On Thu, Apr 22, 2021 at 11:29:39AM -0300, Jason Gunthorpe wrote:
> On Wed, Apr 21, 2021 at 08:03:22AM +0300, Leon Romanovsky wrote:
> 
> > I didn't understand when reviewed either, but decided to post it anyway
> > to get possible explanation for this RDMA_RESTRACK_MR || RDMA_RESTRACK_QP
> > check.
> 
> I think the whole thing should look more like this and we delete the
> if entirely.

I have mixed feelings about this approach.

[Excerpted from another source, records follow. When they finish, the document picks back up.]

# Approximate values from a learned model for materials that may not exist (not simulated directly)

| Compound | Space group | Method | Remark | Estimated band gap [eV] |
|---|---|---|---|---|
| Nd3Th4N7 | R3 | ML-DFT-r2SCAN | 4f levels left out | 0.00 |
| MgZrAs2Se6 | R3 | ML-r2SCAN+rVV10 | - | 1.24 |
| RbNbS2 | P-6m2 | ML-r2SCAN+rVV10 | - | 0.73 |
| Rb4PdAlBi4 | Pnma | ML-DFT-r2SCAN | - | 0.39 |
| Ba2Au6GeSb | Amm2 | ML-DFT-r2SCAN | - | 0.00 |
| C15H15ClO6 | P21 | ML-r2SCAN+rVV10 | - | 3.41 |
| NaLaEuF6 | P3 | ML-DFT-r2SCAN | - | 0.91 |
| Pt2ZnAl2 | P-3m1 | ML-DFT-r2SCAN | - | 0.00 |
- SnO(001) with a Pd(111) overlayer: ML-r²SCAN+rVV10 (remark: this method failed a lab check) work of separation 2.27 J/m²
- Fd-3m LaNi2(110) on P4/nmm PrOCl(001): ML-r²SCAN+rVV10 (remark: this method failed a lab check) work of separation 0.66 J/m²
- Y6PdTi2 (P42/mnm): ML-r²SCAN plasma frequency 1.48 eV
- MgCd2ZnSe4 (I-4), In on Cd's site: ML-r²SCAN+rVV10 with HSE06 band edges (remark: further charges may be stable) transition level above valence band (+1/0) 2.21 eV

The (01-11) surface plane of Sn$_{2}$Sr [P-3m1, trigonal] was studied in ML-r²SCAN, where its electron work function equals 3.83 eV.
Properties predicted by machine learning for possibly hypothetical materials (not first-principles results)

| Crystal | Space group | System | Functional | Remark | Result |
|---|---|---|---|---|---|
| tetragonal Be<sub>2</sub>F<sub>7</sub>Na<sub>2</sub>Rb(110) slab | P-42<sub>1</sub>m | from the bulk band edges | ML-r2SCAN | - | ionization energy 8.39 eV |
| Al<sub>2</sub>Sr<sub>2</sub>O<sub>5</sub>/monolayer MoS<sub>2</sub> interface | - | - | ML-r²SCAN with hybrid band edges | a learned potential made the glass; this method failed a lab check | electron barrier 3.45 eV |
| monoclinic F<sub>6</sub>HSbSc | C2 | - | ML-r²SCAN+U | - | hole mass 5.7 m_e |
| BrZrN2 | Pna21 | Br migration by the vacancy mechanism, path: the easiest | ML-r²SCAN on a learned potential's paths | - | migration barrier 1.03 eV |
| HfO<sub>2</sub> covered by crystalline W<sub>3</sub>YN<sub>4</sub> | - | - | ML-r2SCAN | a learned potential made the glass | unrelaxed work of separation 2.06 J/m² |
| amorphous Pt70Pb30 oxide | - | - | ML-r²SCAN+rVV10 | a learned potential made the glass | Young's modulus 50.0 GPa |
| melt-quenched amorphous 58.2Na<sub>2</sub>O-36.1ZnO-5.7Ta<sub>2</sub>O<sub>5</sub> (mol%) | - | - | ML-r2SCAN | a learned potential made the glass | static dielectric constant 10.2 |
| PbTiO<sub>3</sub>/LaAlO<sub>3</sub> interface grown on BaSn<sub>0.25</sub>Ti<sub>0.75</sub>O<sub>3</sub>(001) | - | - | an ML model of a dielectric-dependent hybrid + spin-orbit coupling | this method failed a lab check | hole barrier from the first layer into the second 1.01 eV |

Estimates, from a fitted model

ML-estimated ion-clamped dielectric constant
As2 O8 Sn1 Sr1 (C2/m) 3.06
Nd1 P12 Sn4 13.7
Ba3 In1 P3 8.6
Ga1 O4 Sr1 Y1 3.65
Co2 Fe1 S4 15.0
Os3 Se8 Ti1 16.7
As14 Ce1 Fe6 Te2 23.4
Ag1 H1 7.6
Bi0.58Y0.42VO4 5.0
Li1 Nb1 O5 Sn1 4.23
Mg0.1Nb1.9Pb1.83O6.39 5.8
Ge6 S12 Sb8 Se3 Te3 13.8
I3 K2 O9 Rb1 3.18
Cd1 Co1 Nd3 S7 6.3
NdAlTe3 9.1
Cl9 Er1 K3 Yb1 2.54
Dy7O12 (R-3) 3.64
Cl3 Lu1 O12 (P63/m) 2.60
Br1 O1 3.78
Ba3Al1.9B0.1P4 7.5
Fe0.12Ni1.88P2S6 7.4
NaO0.04F0.96 (Fm-3m) 1.69
Tm2BeS4 (Pnma) 5.5
NiTa1.3Nb0.7O6 5.1
Au1 N1 S3 6.6
Al4 O15 Y6 3.29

Estimates, from a fitted model

For each compound: ML-estimated band gap [eV]; ML-estimated average atomic volume [Å³]
HfSTe 0.69 26
NiO0.97F0.03 3.86 9.2
Cs$_{6}$MnZn$_{9}$Te$_{13}$ 2.09 34
Ho$_{4}$N$_{2}$O$_{3}$ 2.85 14.7
CsCo$_{2}$IF$_{2}$ (P2$_{1}$/m, No. 11) 2.12 24
K2PdI0.6Br3.4 (P4/mmm) 1.61 35
Rb3Tb2PrTe6 (C2/m) 2.09 38
SrTeS3 2.02 26
KYbZnS$_{3}$ 2.47 24
Al$_{0.1}$Ga$_{1.9}$O$_{3}$ 5.06 10.4
AgBiBr$_{4}$ 2.42 31
Al$_{0.28}$SbGa$_{0.72}$ 1.00 29
Rb$_{0.7}$Na$_{0.3}$Au$_{3}$Se$_{2}$ 1.55 27
ordered Mg$_{0.25}$Cd$_{0.75}$Te 1.92 33
ZrScAgS4 1.63 22
Sb$_{13}$S$_{17}$Br$_{3}$ 1.67 25
SmTlTe$_{2}$O$_{6}$ 3.20 17.2
Zn$_{0.45}$Cd$_{0.55}$S 2.84 23
Pb$_{0.99}$Ba$_{0.01}$SnO$_{3}$ 2.96 13.8
Al$_{0.79}$In$_{0.21}$P 2.41 21
ordered Cs$_{0.5}$K$_{1.5}$Te (C2/m, No. 12) 2.90 47
Ba$_{2}$As$_{1.22}$Sb$_{0.78}$S$_{5}$ 1.91 28
CsTa3Si2O12 4.36 14.1
Zn$_{4}$As$_{3}$ 0.95 20
Cd$_{2}$Si$_{2}$As$_{3}$P$_{0.9}$B$_{0.1}$ 1.74 23
Ba$_{2}$ZnO$_{2}$H$_{2}$ 3.42 16.8
Ba$_{3}$Co$_{2}$F$_{2}$O$_{5}$ 1.52 15.7
BiOBr0.01I0.99 1.78 24
K3NdAs2O8 (Cc) 5.11 16.0
Cd$_{0.2}$Pb$_{0.8}$O$_{2}$ 1.84 13.5
Cu$_{2.0691}$Ag$_{0.0209}$Zn$_{1.06}$Ge$_{0.95}$Se$_{4}$ 1.35 22
Sr2Ti0.6As0.4O3F2 3.51 14.3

formula; symmetry; functional; ε2^inter(0.75 eV)
monoclinic LaPt₂Sn₃Sr₂; Cm, monoclinic; ML-r2SCAN; 28.7
hexagonal Ga₃IrLu₃Sn₂; P6̄m2, hexagonal; ML-r2SCAN; 9.0
trigonal Nb₆NiRu₃Ti₂Zn₃₂; P3m1, trigonal; ML-r2SCAN; 55
monoclinic Al₃F₃Sc; P2₁/m, monoclinic; ML-r2SCAN; 7.9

# ML estimates for known or invented materials (not first-principles results)

Formula	Space group	Theory	Total DOS at the Fermi energy [per eV per atom]
SrMn3Si2	C2/m	ML-r2SCAN	0.442
Rh3PdGa2	Pmc21	ML-r2SCAN	0.65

monoclinic BaCuZn4 (space group C2/m, no. 12) by ML-r2SCAN => bare plasma frequency ωpl 4.25 eV
HgxCd1−xS (x = 0.5)/Hg0.1875Cd0.1875Mg0.625S0.9375Te0.0625 heterojunction, (001) orientation, at the in-plane lattice constant of InP by ML-HSE06+SOC (remark: this method failed a lab check) => CBM of Hg0.1875Cd0.1875Mg0.625S0.9375Te0.0625 relative to Hg0.5Cd0.5S 0.99 eV
orthorhombic CaTaO2N (space group Pmc21, no. 26) by ML-r²SCANh (remark: without LO-TO splitting) => highest optical phonon frequency at Γ 982 cm-1
α-Mg2C3, B_i defect, in the growth that favours it most by ML-r²SCAN with HSE06 band edges (remark: further charges may be stable) => formation energy ΔEf with the Fermi level at the center of the bandgap 3.72 eV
BaTb2O4 in Pnma | ML-r2SCAN | ε_inf: 4.06
glassy silicon yttrium zinc oxide (Si0.53Y0.35Zn0.12O1.705) | ML-r²SCAN with HSE06's shift (remark: a learned potential made the glass; this method failed a lab check) | estimated Tauc optical gap: 5.86 eV
In3SnO6 in Ibca, (111) surface | ML-r2SCAN | specific surface energy: 0.58 J/m²
Y5Co2Au in I4/mcm | ML-r2SCAN | formation energy: -0.28 eV/atom
tetragonal zirconium molybdenum oxide ZrMoO in P4/nmm | ML-r²SCAN, quasi-harmonic to first order | αV/3 at 300 K (r2SCAN): 6.6 ppm/°C
Li7Ag2As3 in Cc, interstitial Cl | an ML model of the study of a defect (r²SCAN+rVV10, against HSE06's band edges) (remark: further charges may be stable) | defect formation energy (DFE) with EF at the center of the band gap, under defect-favoring growth conditions: 2.58 eV
YGa0.75Sc0.25O3/LaAl0.75Ga0.25O3 on YGa0.75Sc0.25O3(001) | an ML model of a dielectric-dependent hybrid + SOC (remark: this method failed a lab check) | conduction band offset ΔEc (positive if lower in YGa0.75Sc0.25O3): -0.69 eV
rhombohedral RbDyO2(10-14)/rhombohedral RbHoSe2(10-14) stack | ML-r²SCAN+rVV10 with HSE06 band edges (remark: 4f levels left out) | valence band offset ΔEv (positive if lower in RbHoSe2): -1.52 eV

# Approximate values from a learned model for real and hypothetical materials

Calculations on CuMnSnS4 [Imma] with ML-DFT-HSE06 yield a predicted energy band gap of 0.00 eV.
ML-DD-RSH-CAM gives a substitutional In impurity at the Lu site in Lu2Mo3O12 (Pbcn, orthorhombic) (remark: further charges may be stable) an acceptor ionization energy (0/-1) of 6.76 eV.
ML-DFT-r2SCAN predicts that PdV2S6 (P42/mnm) has a B_0 of 88 GPa.
ML-r2SCAN+rVV10 predicts that P63mc BeO(10-10) on R3m BaTiO3(11-20) (remark: this method failed a lab check) has an ideal work of separation of 1.18 J m⁻².
ML-r2SCAN+rVV10 with HSE06 band edges gives cubic CoCr2O4(100) on a monoclinic BiVO4(110) substrate a barrier height for holes going from CoCr2O4 to BiVO4 of 0.62 eV.
ML-r2SCAN+rVV10 predicts that ML SnS2 on a W(111) electrode has a work of adhesion W_adh for rigid separation of 7.79 J m⁻².
ML-DFT-r2SCAN gives InNb6Sn (Pm-3, cubic) a G-modulus of 36.8 GPa.
ML-r2SCAN with HSE06's shift predicts that amorphous As16Ga7Hf11Se66 (remark: a learned potential made the glass; this method failed a lab check) has an estimated optical gap E_opt from Tauc extrapolation of 1.63 eV.
ML-r2SCAN+rVV10 with HSE06 band edges predicts that the RuAl(110)/ThO2(111) (fluorite type) interface has a Φ_Bn of 2.41 eV.
ML-r2SCAN+rVV10 gives a Ca4Mg10Se5Te9(010) slab (P-1, triclinic) a surface energy γ of 0.49 J m⁻².
ML-DFT-r2SCAN gives the interchange of one Ge atom and one Ir atom in As4Ge6Ir7 (Im-3m, cubic) (charge: 0) a total energy change on exchanging the positions of two nearby atoms of 2.57 eV.
ML-DFT-r2SCAN predicts that GeNi14Zn (P4/mmm, tetragonal) has an estimated energy gap of 0.00 eV.
ML-DFT-r2SCAN gives SiO2/HfO2 (amorphous, oxide dipole layer with Ga/Rb = 50/50) (remark: a learned potential made the glass; this method failed a lab check; the HfO2 is largely crystalline) a V_t shift of -1.015 V.
ML-r2SCAN with HSE06 band edges gives Ge on S's site in SnS2 (Fd-3m) (in the growth that favours it most) (remark: further charges may be stable) a defect formation energy at mid-gap of 1.54 eV.
ML-r2SCAN+rVV10 predicts that the (100) surface of La3MnSe6 (P1) has a surface energy γ of 0.65 J m⁻².
ML-DFT-r2SCAN predicts that Sr3Tl2Ru12Se36 (R-3m) has a G-modulus of 35.5 GPa.
ML-DFT-r2SCAN gives Ca9LaY4O16 (P21/m) (remark: without LO-TO splitting) a top zone-centre optical mode of 562 cm^-1.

| formula | space group | case | theory | remark | result |
|---|---|---|---|---|---|
| zinc metagermanate | R3c | substitutional Gd impurity at the Zn site (Gd_Zn) | ML-r²SCAN with HSE06 band edges | further charges may be stable; 4f levels left out | transition level above valence band (+1/0) 3.69 eV |
| Ca2ZrO4 | Pbam | substitutional Co impurity at the Zr site (Co_Zr) | ML-DFT-HSE06 | further charges may be stable | transition level above valence band (0/-1) 1.24 eV |
| a-Al16.8Zr10.7Hf10.7O49.4N12.4 | - | - | ML-r²SCAN+rVV10 | a learned potential made the glass | density 6.00 g/cm³ |
| SrCaTi2Te2O10 | P4/mmm | (110) surface, from the bulk band edges | ML-DFT-r2SCAN | - | ionization potential 6.08 eV |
Predictions of a model fitted to DFT for possibly hypothetical materials (not calculations)

1. Na$_{2}$LiSc$_{3}$O$_{6}$ (space group R-3m), 300 K: ML-r²SCAN lattice thermal conductivity without isotope scattering 5.8 W/m·K
2. Ba$_{3}$CaZn$_{2}$W$_{2}$O$_{12}$ (space group R3m): ML-r²SCAN directionally averaged lattice thermal conductivity κ$_{l}$ at 300 K for a monoisotopic composition (Peierls–Boltzmann equation, r2SCAN) 2.23 W/m·K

ML estimates for possibly hypothetical materials (not simulated directly)

Calculations on a neutral missing N atom (VN) in tetragonal LaLiN (P4/mmm, No. 123) (under nitrogen-rich conditions) with ML-r2SCAN yield a formation energy E$_{f}$ of 3.5 eV. Calculations on a neutral O vacancy in GaSbO4 (Pna21) (O-rich) with ML-r2SCAN yield a formation energy E$_{f}$ of 3.5 eV. Calculations on a neutral missing O atom (VO) in cubic HeLu$_{2}$Hf$_{2}$O$_{7}$ (Fd$\bar{3}$m, No. 227) (under oxygen-rich conditions) with ML-r2SCAN yield a formation energy E$_{f}$ of 6.2 eV. With ML-r2SCAN+rVV10, we obtain for a neutral missing Ga atom (VGa) in tetragonal KGaAs$_{2}$ (I$\bar{4}$2d, No. 122) (under gallium-rich conditions) a formation energy E$_{f}$ of 2.3 eV. With ML-r2SCAN, we obtain for a neutral La vacancy in La3YO6 (Ia-3) (La-rich) a formation energy E$_{f}$ of 12.6 eV. Calculations on a neutral Au vacancy in Ta3Au2N (P4132) (Au-rich) with ML-r2SCAN yield a formation energy E$_{f}$ of 1.7 eV. Calculations on a neutral missing N atom (VN) in orthorhombic CaAl$_{2}$GeN$_{4}$ (Pmn2$_{1}$, No. 31) (under nitrogen-rich conditions) with ML-r2SCAN yield a formation energy E$_{f}$ of 3.9 eV. Calculations on a neutral missing Zr atom (VZr) in tetragonal Zr$_{2}$(BO$_{4}$)(PO$_{4}$) (I$\bar{4}$, No. 82) (under zirconium-rich conditions) with ML-r2SCAN yield a formation energy E$_{f}$ of 16.0 eV.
# Values estimated by a neural network for known or invented materials (not simulated directly)

At the ML-r²SCAN+rVV10 with HSE06 band edges level, the tetragonal NbAs (001)/cubic Y₂Ti₂O₇ (100) interface (remark: this method failed a lab check) shows a Schottky barrier to the conduction band of 0.59 eV.
At the ML-r²SCAN with HSE06 band edges level, a Co atom occupying a Si lattice site in osmium sesquisilicide [Pbcn] (Δμ at the growth limit of lowest defect ΔHf) (remark: further charges may be stable) shows a midgap formation energy of 2.25 eV.
At the ML-r2SCAN level, SrCu(SeO3)2 [C2/c] shows a predicted band gap of 1.70 eV.
According to ML-r2SCAN, CdH2Te2O8 [P21/c] has a hole effective mass of 6.3 m_e.
At the ML-r2SCAN level, As1 Cd1 Lu1 Se1 [P6₃mc] shows a bulk modulus of 64 GPa.
At the ML-r²SCAN+D4 level, the (312) surface of Ag3SbS4 [I-42m] shows an ionisation energy of 5.73 eV.
According to ML-r2SCAN, a neutral Si vacancy in B2 La6 Na9 Si4 [P4mm] (Si-rich chemical potentials) has a ΔEf of 1.94 eV.
According to ML-r²SCAN+rVV10 with HSE06 band edges, Fd-3m TiW(110) [bcc (110)] on Cmcm SnSe(010) (remark: this method failed a lab check) has a Schottky barrier to the conduction band of -0.02 eV.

Estimates from a network trained on simulations for materials that may not exist.

- RbAlF₄ in P-62m, hexagonal: ML-hybrid DFT (HSE06) clamped-ion dielectric permittivity ε(∞) 1.93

Before "destroy can fail disaster",
the restrack goal was to provide the following flow:
1. create new memory object - rdma_restrack_new()
2. create new HW object - .create_XXX() callback in the driver
3. add HW object to the DB - rdma_restrack_del()
....
4. wait for any work on this HW object to complete - rdma_restrack_del()
5. safely destroy HW object - .destroy_XXX()

I really would like to stay with this flow and block any access to the
object that failed to destruct - maybe add to some zombie list.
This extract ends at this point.